Why do we travel to ride our mountain bikes? It’s a question I’ve been trying to answer for most of my adult life.
Of course we’d all love to have great bike trails located right outside our door, and many of us do. And yet day after day we all scroll through photos online, dreaming about putting tires to dirt in faraway places. More than anything, riding new trails is about connecting with people and places in an intimate way.
Perhaps no mountain bike destination has received more attention lately than Arkansas. The state, located almost smack dab in the middle of the US, is anything but middling when it comes to mountain biking.
Many years ago riders came away surprised by the quality of Arkansas trails, and now that the state has established itself as a mountain bike destination, we wanted to find out what makes it unique, and to see which stones are still unturned. Singletracks spent a week traveling the state, and here are six unique experiences mountain bikers will only find in Arkansas.
1. More IMBA Epics than any other state
The International Mountain Bicycling Association (IMBA) defines Epic trails as “immersive rides that are technically and physically challenging, beautiful to behold and worthy of celebration,” and Arkansas is home to five IMBA Epic trails, more than any other state: Lake Ouachita Vista Trail (LOViT), Ouachita National Recreation Trail, Syllamo, Upper Buffalo Headwaters, and the Womble Trail. To put that into perspective, California and Colorado both trail Arkansas in the Epic count, with four each.
While it might seem like Arkansas is a relatively new mountain bike destination, some of these IMBA Epics have existed for decades, and they’re still as rugged and remote as ever. The newer trails, particularly those located in and around Bentonville, get all the hype, but riders can still find hundreds of miles of challenging, natural trails to explore.

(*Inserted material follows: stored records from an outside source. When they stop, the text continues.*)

First-principles data

At the r2SCAN level, MoSr2O5 (space group P4mm) shows a density of 4.49 g/cc, a decomposition energy (negative if stable) of 157 meV atom⁻¹ and a cohesive energy (E_coh) of 5.61 eV atom⁻¹.

At the r2SCAN+rVV10 level, ordered Ga0.2Al0.8As (space group Imm2) shows a theoretical bandgap of 1.73 eV.

At the PBEsol level, In5YbK (space group P4/mmm) shows a 300 K nanowire resistivity for a square cross section 8 nm on a side of 26.2 μΩ·cm.

At the r2SCAN level, TiRa2O4 (space group Cmcm) shows a r2SCAN electronic dielectric constant of 4.56.

According to r2SCAN+rVV10, ThTaN3 (space group Pnma) has a V/N of 13.0 Å3/atom.

At the r2SCAN level, AlMo2Sc2C2N (space group P63/mmc) shows a square root of the Fermi-surface average of v_F² of 2.12 10⁵ m/s.

According to r2SCAN+rVV10, BaRb3SbTe (space group P-6m2) has a density of 4.41 g/cc and a cohesive energy (E_coh) of 2.75 eV atom⁻¹.

According to the Bethe-Salpeter equation (on r2SCAN's bands), CeRb2Br6 (space group Fm-3m) has a BSE-calculated electron–hole binding energy of the lowest-lying spin-singlet exciton of 1.367 eV, an energy separation from S1 to the first bright excitonic state of 274 meV, a total oscillator strength density of the lowest-lying bright exciton of 0.23 per nm³ and a singlet–triplet energy gap ΔEST of 1.7 meV.

At the r2SCAN level, GaBa (space group Pm-3m) shows a V/N of 34.7 Å3/atom.

At the r2SCAN+rVV10 level, Ti3Mo3Ge2 (space group R32) shows a theoretical bandgap of 0.00 eV.

At the HSE06 level, Zn6SnO8 (space group Fm-3m) shows a smallest vertical energy difference, up to 5 eV, between the electron band and the next band near the conduction band edge in HSE06 of 3.41 eV.

At the r2SCAN level, BaO (space group Cmcm) shows a r2SCAN electronic dielectric constant of 3.75. Experiment gives BaO (rock-salt, Fm-3m) an electronic permittivity of 3.8.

Hot Springs, Arkansas makes for a convenient starting point to ride three of the state’s Epic trails. Lake Ouachita (pronounced watch-it-taw) is located east of town and the Lake Ouachita Vista Trail (LOViT) provides riders with incredible views of the lake in a digestible, day-long ride format. For the more adventurous, the 100+ mile Ouachita National Recreation Trail is prime bikepacking territory. Driving just a bit further east, the Womble Trail is another IMBA Epic, this time tracing the banks of the Ouachita River.
Looking at a map, the fourth IMBA Epic, Upper Buffalo appears to be close-ish to the Northwest Arkansas scene, but in terms of remoteness it couldn’t be farther away. The 20+ miles of trails were originally hand cut and take riders deep into backcountry Arkansas.
Rounding out the list, Syllamo likely sees the fewest tire tracks each year, but it’s rewarding nonetheless. Located in north central Arkansas, Syllamo claims 50 miles of singletrack, which I can confirm is both challenging and remote.
In addition to the five IMBA Epics, Arkansas also boasts three ride centers: Bentonville (Silver), Hot Springs (Bronze), and Fayetteville (Bronze).
2. Bikes, spring water, and alligators, oh my
Hot Springs may not be as well known as Bentonville, but it’s a worthy mountain bike destination all its own. The town has been a tourist destination since the 1800s thanks to its natural hot springs that deliver purported health benefits to bathers and imbibers alike. Today it’s surrounded by a national park, and not only is the town close to three of the IMBA Epics mentioned above, the Northwoods trail system, located north of town, offers 30+ miles of high quality MTB trails that has been voted riders’ favorite trail system in the state in the past three out of four years, according to Arkansas Outside.
Northwoods can be accessed from town, though most riders will want to drive to one of the convenient trailheads. The Waterworks trailhead is closest and gives riders easy access to green and blue trails plus beautiful lake views. The Cedar Glades trailhead sits at the westernmost end of the trail network where many hand-built, legacy trails can be found. In between the two, riders will find jump, flow, and XC trails rated for riders of abilities.
The town of Hot Springs has countless hiking trails leading directly from the town into the forest. Bathhouse Row features historic spring-fed bathhouses, one of which has been converted into a brewery called Superior Bathhouse Brewery. The first brewery located in a U.S. national park, Superior Bathhouse brews some of the tastiest beer in Arkansas, perhaps thanks to the mineral-rich water used.
Bruce and Jann Hubbard have operated Parkside Cycle in Hot Springs for 28 years, and over the years the shop has helped support the longest, continuously running MTB race in the state. Formerly known as The Attila the Hun XC race, the event is now part of the 3-day Hot Springs Güdrun Festival held each November.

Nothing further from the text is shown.